Closed liuwuhaoo closed 6 months ago
The functionality you mentioned is already achievable. On the master IDF, under components/esp_wifi/include/local/esp_wifi_types_native.h, the wifi_csi_info_t already offers a more comprehensive set of data. You can adapt this on your own to implement the desired features.
Thanks for your answer. In this wifi_csi_info_t structure, I can get the source MAC address and the destination MAC address, so I can match who is the sender and who is the recipient. This is good. However, I cannot know which packet this CSI is associated with.
typedef struct {
wifi_pkt_rx_ctrl_t rx_ctrl;/**< received packet radio metadata header of the CSI data */
uint8_t mac[6]; /**< source MAC address of the CSI data */
uint8_t dmac[6]; /**< destination MAC address of the CSI data */
bool first_word_invalid; /**< first four bytes of the CSI data is invalid or not */
int8_t *buf; /**< buffer of CSI data */
uint16_t len; /**< length of CSI data */
} wifi_csi_info_t;
I want to know the corresponding packet data. For example, provide a data parameter in csi callback function. Namely from typedef void (* wifi_csi_cb_t)(void *ctx, wifi_csi_info_t *data);
to typedef void (* wifi_csi_cb_t)(void *ctx, wifi_csi_info_t *data, const uint8_t *packet_data);
.
There may have been some misunderstandings in the communication. What I meant to convey is that the wifi_csi_info_t
structure on the master branch of IDF already provides more information, as shown below:
typedef struct wifi_csi_info_t {
wifi_pkt_rx_ctrl_t rx_ctrl; /**< received packet radio metadata header of the CSI data */
uint8_t mac[6]; /**< source MAC address of the CSI data */
uint8_t dmac[6]; /**< destination MAC address of the CSI data */
bool first_word_invalid; /**< first four bytes of the CSI data are invalid or not; true indicates the first four bytes are invalid due to hardware limitations */
int8_t *buf; /**< valid buffer of CSI data */
uint16_t len; /**< valid length of CSI data */
uint8_t *hdr; /**< header of the wifi packet */
uint8_t *payload; /**< payload of the wifi packet */
uint16_t payload_len; /**< payload length of the wifi packet */
uint16_t rx_seq; /**< rx sequence number of the wifi packet */
} wifi_csi_info_t;
After adapting this to our project, it allows you to match the transmitter and receiver using the payload of the wireless packet.

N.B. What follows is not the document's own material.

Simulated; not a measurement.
{"material": "amorphous SiO₂/largely crystalline HfO₂ with an oxide layer of 50% C and 50% Y", "family": "dipole layers between amorphous silica and largely crystalline hafnia", "design": {"dopant": "Y", "codopant": "C", "share": 50}, "added_cations_1e14_per_cm2": {"C": 3.63, "Y": 3.63}, "method": "Learned potentials made this structure. NEP89 quenched the two films, and PET-MAD relaxed them, and then, with every mass set to 25 u, melted the middle of the stack at 5000 K, held it at 3200 K for 4.5 ps, cooled it to 1400 K in 9 ps and then to 100 K, and relaxed it. r²SCAN at 500 eV (PAW, Γ point, dipole correction) then relaxed it for up to 12 steps, towards 0.12 eV/Å. Atoms tagged 0 stayed where the potentials put them, and those tagged 2 moved as one body. The undoped stacks' and crystalline oxides' values were calculated beforehand in the DFT code, with the same PAW files. A threshold shift is the vacuum step of a blank, which is the same stack with a layer of HfO₂, less this stack's. In trials with C alone, no chain of bonds joined the silica to the hafnia in 12 of 16 cells. The shift of such a cell is that of two separate faces with the oxide between them, and not of a bonded gate stack. About half of the carbon was free CO₂.", "check_against_measurements": "This method missed its check: for six elements, differences between mean shifts were 0.32 V off, where 0.25 was allowed and predicting no change gives 0.44. That supports a large change's direction, and not its size. The other quantities are unchecked. No measured shift was compared for C. Measured with Y alone, in other stacks: −0.14 V for 0.1 nm of its oxide, and −0.22 V for 0.7 nm (Zheng et al., IEEE Transactions on Electron Devices, 2022).", "limits": "There is no silicon channel, gate metal or fixed charge, and the layer was put at the interface by hand. The potentials have no explicit long-range electrostatics. PET-MAD's energies favour large dipoles more than r²SCAN's do, so it probably exaggerates differences between layers. The slab's free faces can set its gap. The melt's height is fixed by an assumed volume for each oxide, which the added thickness mostly repeats.", "note": "This is one small glass. Its step scatters from glass to glass by 0.6 to 1.2 V, depending on the layer, so only the mean of many is a prediction. A state's shares are as the DFT code divides it among the atoms, and another division would give other shares.", "zero_of_the_shifts": "The blank only adds HfO₂ to HfO₂, which should shift nothing, yet its vacuum step lies 0.26 ± 0.05 V from that of the stack with no layer, for an unknown cause. So the zero of these shifts is unsure by about that much, and those from the blank were mostly more negative than the measured ones.", "threshold_shift_of_all_cells_V": {"mean": -0.481, "standard_error": 0.088, "cells": 124, "mean_from_the_stack_with_no_layer": -0.215}, "r2SCAN": {"vacuum_step_hafnia_less_silica_eV": -1.891, "slab_gap_eV": 4.157, "highest_filled_state_shares": {"O": 0.94, "Si": 0.0, "Hf": 0.04, "C": 0.0, "Y": 0.01}, "lowest_empty_state_shares": {"O": 0.4, "Si": 0.0, "Hf": 0.51, "C": 0.0, "Y": 0.09}, "threshold_shift_V": 1.157, "largest_force_left_eV_per_angstrom": 0.1, "dopants": {"C": {"effective_coordination_number": 2.9, "oxygen_bond_angstrom": 1.278, "share_of_its_oxygens_on_Si": 0.17, "share_of_its_oxygens_on_Hf": 0.5}, "Y": {"effective_coordination_number": 4.36, "oxygen_bond_angstrom": 2.235, "share_of_its_oxygens_on_Si": 0.5, "share_of_its_oxygens_on_Hf": 0.33}}, "Si_O_Si_bridges": 42, "oxygens_on_one_Si": 12, "O_O_bonds": 0}, "structure_from_the_learned_potentials": {"cell_angstrom": [10.5, 10.5, 30.0], "elements": "O O Si O O O O O O O Si O O O Si Si O O Si Si O O Si Si O O Si O Si Si O Si Si Si Si Si O Si Si O Si O Si O O O O O Si O O O O O O Si O O O O O O O Si O O Si O O O O O O Hf Hf Hf O O O Hf O O O O O Hf O O O Hf Hf Hf O O O Hf O O O O O Hf O O O O O O O Hf O O O O Hf O Hf O O Hf Hf O O O Hf O O O O O Hf O Hf Hf Hf Hf O Hf O O O Hf O Hf C O O Y O O C O O O O O O C O O Y Y C Y O O", "tags": "1010001011010010111101101000001110001111111110101111000010000010000101112211222121112211111212222121121221212212111112122111222222211112111222211111111111111111111111", "positions_angstrom": [[8.514, 8.671, 10.159], [10.096, 2.97, 6.167], [1.34, 9.547, 11.224], [10.276, 7.886, 8.29], [8.275, 9.634, 7.646], [0.673, 5.413, 7.408], [9.686, 4.482, 11.249], [6.567, 9.819, 5.502], [0.979, 6.295, 9.841], [1.277, 0.462, 11.99], [7.968, 6.648, 6.516], [8.107, 4.532, 17.01], [10.433, 0.871, 7.711], [6.603, 4.826, 8.508], [6.056, 6.01, 11.95], [10.237, 1.318, 6.156], [1.355, 2.976, 12.15], [1.524, 7.707, 20.196], [9.083, 1.649, 14.657], [2.165, 5.494, 10.57], [8.426, 7.992, 5.66], [3.816, 2.363, 11.248], [7.309, 3.389, 16.197], [3.906, 7.888, 8.066], [3.461, 6.406, 10.434], [9.047, 0.356, 5.532], [1.273, 0.52, 8.542], [5.052, 3.951, 6.686], [8.095, 9.594, 6.034], [8.754, 8.41, 8.598], [5.412, 4.615, 11.146], [3.922, 7.852, 10.929], [3.168, 2.664, 9.837], [2.573, 0.771, 6.002], [4.541, 2.48, 7.137], [5.128, 10.182, 6.167], [2.706, 8.726, 11.573], [1.565, 4.227, 13.12], [8.935, 8.665, 11.726], [8.559, 7.472, 12.689], [6.718, 4.611, 10.082], [5.181, 7.403, 11.911], [0.34, 1.763, 11.978], [2.499, 4.144, 9.787], [1.859, 5.476, 12.156], [2.347, 10.496, 7.438], [8.183, 3.018, 14.835], [4.578, 6.407, 7.917], [9.276, 3.378, 10.157], [9.911, 1.942, 10.652], [7.298, 5.98, 10.828], [7.629, 3.296, 10.285], [7.896, 7.128, 8.085], [5.435, 1.147, 6.849], [3.135, 2.264, 6.341], [9.962, 4.317, 7.129], [9.895, 1.807, 13.287], [4.354, 2.448, 8.743], [2.32, 7.533, 7.827], [6.473, 6.124, 6.158], [8.878, 5.3, 6.406], [1.109, 0.936, 5.322], [4.288, 8.56, 9.515], [0.96, 6.769, 8.302], [9.624, 3.639, 8.576], [4.681, 8.892, 7.052], [5.628, 5.337, 7.309], [1.91, 1.751, 9.354], [3.78, 10.468, 5.243], [0.049, 8.766, 11.792], [0.344, 4.547, 14.151], [1.118, 9.832, 9.642], [5.754, 5.699, 22.747], [7.009, 2.197, 24.328], [4.92, 2.085, 16.914], [5.956, 1.976, 20.662], [8.477, 5.701, 22.933], [5.755, 2.197, 22.746], [5.717, 0.448, 24.703], [5.946, 5.762, 20.665], [5.715, 7.454, 24.702], [4.438, 0.73, 21.058], [2.138, 2.59, 19.762], [5.577, 0.049, 16.989], [0.462, 3.949, 24.694], [9.593, 7.449, 23.221], [5.688, 8.412, 16.893], [6.992, 7.392, 20.329], [3.234, 0.758, 17.424], [3.545, 3.984, 19.284], [3.742, 9.376, 16.929], [7.011, 9.196, 24.328], [3.548, 9.204, 19.007], [3.229, 2.2, 22.942], [5.757, 9.194, 22.744], [9.591, 3.949, 23.22], [0.463, 0.448, 24.695], [4.161, 0.486, 13.051], [8.479, 9.198, 22.934], [4.413, 7.188, 21.124], [7.05, 0.387, 20.251], [4.341, 7.452, 23.232], [1.778, 0.353, 21.117], [8.158, 7.447, 24.751], [2.903, 3.949, 24.754], [1.795, 8.507, 16.345], [5.715, 3.951, 24.703], [4.599, 3.92, 21.079], [8.156, 3.949, 24.746], [1.754, 9.198, 24.328], [9.607, 2.375, 18.967], [0.461, 7.449, 24.695], [9.191, 9.222, 19.284], [9.76, 5.658, 18.995], [0.388, 1.991, 20.582], [3.237, 7.177, 17.304], [3.027, 0.67, 19.547], [0.505, 5.693, 22.738], [3.383, 3.569, 17.264], [1.755, 5.697, 24.327], [7.01, 5.699, 24.328], [9.664, 7.596, 21.178], [0.792, 0.259, 18.945], [4.787, 2.213, 19.002], [9.592, 0.45, 23.222], [3.227, 9.202, 22.942], [2.902, 0.45, 24.757], [3.227, 5.701, 22.941], [0.502, 2.197, 22.74], [8.158, 0.448, 24.75], [4.343, 0.45, 23.233], [9.613, 0.406, 21.182], [0.446, 9.397, 20.494], [3.342, 7.214, 19.5], [7.87, 9.096, 20.71], [4.343, 3.952, 23.231], [10.085, 3.952, 21.026], [8.631, 4.092, 18.892], [2.852, 3.891, 14.095], [0.504, 9.194, 22.74], [8.475, 2.198, 22.934], [1.756, 2.199, 24.326], [2.901, 7.449, 24.755], [0.354, 5.932, 20.567], [4.102, 0.378, 14.28], [4.742, 5.674, 19.048], [7.065, 4.004, 20.146], [9.221, 0.487, 17.878], [4.395, 1.491, 14.961], [8.094, 10.082, 12.152], [2.094, 7.312, 16.636], [7.613, 9.587, 16.995], [1.438, 6.286, 16.319], [2.155, 5.39, 19.671], [7.126, 2.162, 17.292], [6.624, 5.387, 13.304], [6.762, 1.282, 12.648], [6.384, 9.489, 16.95], [8.041, 0.379, 14.246], [9.898, 1.327, 15.972], [8.856, 5.385, 12.978], [4.868, 2.715, 12.951], [7.59, 0.434, 12.989], [1.771, 4.171, 15.947], [5.764, 3.567, 15.752], [3.801, 9.814, 14.913]]}, "structure_after_r2SCAN": {"cell_angstrom": [10.5, 10.5, 30.0], "elements": "O O Si O O O O O O O Si O O O Si Si O O Si Si O O Si Si O O Si O Si Si O Si Si Si Si Si O Si Si O Si O Si O O O O O Si O O O O O O Si O O O O O O O Si O O Si O O O O O O Hf Hf Hf O O O Hf O O O O O Hf O O O Hf Hf Hf O O O Hf O O O O O Hf O O O O O O O Hf O O O O Hf O Hf O O Hf Hf O O O Hf O O O O O Hf O Hf Hf Hf Hf O Hf O O O Hf O Hf C O O Y O O C O O O O O O C O O Y Y C Y O O", "tags": "1010001011010010111101101000001110001111111110101111000010000010000101112211222121112211111212222121121221212212111112122111222222211112111222211111111111111111111111", "positions_angstrom": [[8.505, 8.681, 10.15], [10.096, 2.97, 6.167], [1.335, 9.557, 11.226], [10.276, 7.886, 8.29], [8.275, 9.634, 7.646], [0.673, 5.413, 7.408], [9.69, 4.488, 11.246], [6.567, 9.819, 5.502], [0.979, 6.296, 9.84], [1.315, 0.477, 11.99], [7.968, 6.648, 6.516], [8.027, 4.424, 17.12], [10.433, 0.871, 7.711], [6.603, 4.826, 8.508], [6.054, 6.007, 11.946], [10.237, 1.318, 6.156], [1.358, 2.984, 12.163], [1.441, 7.769, 20.2], [9.075, 1.588, 14.664], [2.171, 5.496, 10.551], [8.426, 7.992, 5.66], [3.806, 2.342, 11.255], [7.296, 3.304, 16.223], [3.906, 7.888, 8.066], [3.469, 6.404, 10.416], [9.047, 0.356, 5.532], [1.273, 0.52, 8.542], [5.052, 3.951, 6.686], [8.095, 9.594, 6.034], [8.754, 8.41, 8.598], [5.42, 4.605, 11.152], [3.915, 7.851, 10.925], [3.168, 2.65, 9.836], [2.573, 0.771, 6.002], [4.541, 2.48, 7.137], [5.128, 10.182, 6.167], [2.685, 8.704, 11.573], [1.566, 4.254, 13.099], [8.913, 8.706, 11.714], [8.518, 7.523, 12.678], [6.721, 4.606, 10.08], [5.17, 7.39, 11.908], [0.352, 1.762, 11.996], [2.509, 4.136, 9.797], [1.864, 5.496, 12.137], [2.347, 10.496, 7.438], [8.228, 2.982, 14.893], [4.578, 6.407, 7.917], [9.282, 3.38, 10.158], [9.908, 1.946, 10.681], [7.295, 5.979, 10.823], [7.637, 3.297, 10.283], [7.896, 7.128, 8.085], [5.435, 1.147, 6.849], [3.135, 2.264, 6.341], [9.962, 4.317, 7.129], [9.934, 1.769, 13.327], [4.354, 2.448, 8.743], [2.32, 7.533, 7.827], [6.473, 6.124, 6.158], [8.878, 5.3, 6.406], [1.109, 0.936, 5.322], [4.284, 8.563, 9.516], [0.96, 6.769, 8.302], [9.624, 3.639, 8.576], [4.681, 8.892, 7.052], [5.628, 5.337, 7.309], [1.903, 1.756, 9.351], [3.78, 10.468, 5.243], [0.02, 8.824, 11.805], [0.339, 4.582, 14.119], [1.118, 9.834, 9.644], [5.641, 5.769, 22.716], [6.896, 2.267, 24.298], [4.838, 2.078, 16.865], [5.854, 2.05, 20.631], [8.364, 5.771, 22.903], [5.641, 2.268, 22.715], [5.604, 0.518, 24.672], [5.819, 5.823, 20.638], [5.602, 7.524, 24.672], [4.334, 0.807, 21.026], [2.045, 2.652, 19.726], [5.407, 0.031, 16.928], [0.349, 4.02, 24.664], [9.48, 7.52, 23.19], [5.449, 8.387, 16.912], [6.894, 7.437, 20.346], [3.109, 0.818, 17.406], [3.455, 4.036, 19.226], [3.538, 9.424, 16.877], [6.898, 9.266, 24.298], [3.407, 9.256, 18.967], [3.116, 2.27, 22.912], [5.644, 9.265, 22.714], [9.478, 4.02, 23.19], [0.35, 0.519, 24.665], [4.336, 0.405, 13.026], [8.366, 9.269, 22.904], [4.286, 7.245, 21.089], [6.952, 0.46, 20.222], [4.228, 7.522, 23.202], [1.679, 0.414, 21.1], [8.045, 7.518, 24.72], [2.79, 4.02, 24.724], [1.566, 8.603, 16.349], [5.602, 4.022, 24.673], [4.479, 3.986, 21.041], [8.043, 4.02, 24.716], [1.64, 9.268, 24.297], [9.497, 2.417, 18.957], [0.348, 7.519, 24.665], [9.082, 9.279, 19.263], [9.686, 5.775, 18.985], [0.295, 2.026, 20.531], [3.006, 7.228, 17.259], [2.924, 0.724, 19.52], [0.392, 5.764, 22.708], [3.336, 3.623, 17.216], [1.642, 5.767, 24.296], [6.897, 5.77, 24.297], [9.562, 7.68, 21.149], [0.68, 0.345, 18.959], [4.72, 2.28, 18.953], [9.479, 0.52, 23.192], [3.113, 9.272, 22.912], [2.789, 0.52, 24.727], [3.114, 5.771, 22.91], [0.388, 2.268, 22.71], [8.045, 0.518, 24.719], [4.23, 0.52, 23.203], [9.504, 0.459, 21.159], [0.343, 9.454, 20.466], [3.235, 7.269, 19.45], [7.772, 9.153, 20.686], [4.23, 4.022, 23.2], [9.947, 4.029, 20.973], [8.598, 4.168, 19.012], [2.852, 3.963, 14.082], [0.39, 9.265, 22.71], [8.362, 2.269, 22.903], [1.642, 2.269, 24.296], [2.788, 7.52, 24.725], [0.285, 6.022, 20.538], [4.068, 0.369, 14.232], [4.639, 5.742, 19.005], [6.96, 4.062, 20.174], [8.992, 0.526, 17.871], [4.254, 1.517, 14.902], [8.041, 10.126, 12.087], [1.854, 7.397, 16.608], [7.409, 9.506, 17.066], [1.192, 6.382, 16.273], [2.054, 5.449, 19.613], [7.066, 2.011, 17.22], [6.643, 5.401, 13.299], [6.812, 1.39, 12.611], [6.184, 9.439, 16.963], [8.007, 0.369, 14.196], [9.825, 1.168, 15.985], [8.864, 5.449, 12.952], [4.889, 2.712, 12.931], [7.58, 0.48, 12.938], [1.764, 4.296, 15.904], [5.766, 3.518, 15.731], [3.642, 9.846, 14.866]]}, "run_times": ["melt and quench of 2 cells with the learned potential PET-MAD, 64 runs (166 atoms): 2,106 to 6,745 s each on 4 vCPUs (AMD EPYC, Intel Xeon).", "r²SCAN relaxation, 125 runs (166 atoms): 161 to 999 s each on 16 vCPUs (AMD EPYC, Intel Xeon).", "HSE06 single point, 4 runs (166 atoms): 435 to 1,223 s each on 16 vCPUs (AMD EPYC, Intel Xeon)."]}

Problem solved. Thank you.
Now I am trying to do key generation from CSI data. I am collecting CSI data by sending probe packets. A sender sends a probe packet with an identifier and the receiver responds with the same identifier. In this case, both should have a matching CSI record. The problem is that the CSI data might get lost. Sometimes the sender gets more CSI data than the receiver or vice versa.
How can I match the CSI data from each side? One simple way would be to also store the identifier, but it seems packet data is not accessible in CSI received callback function.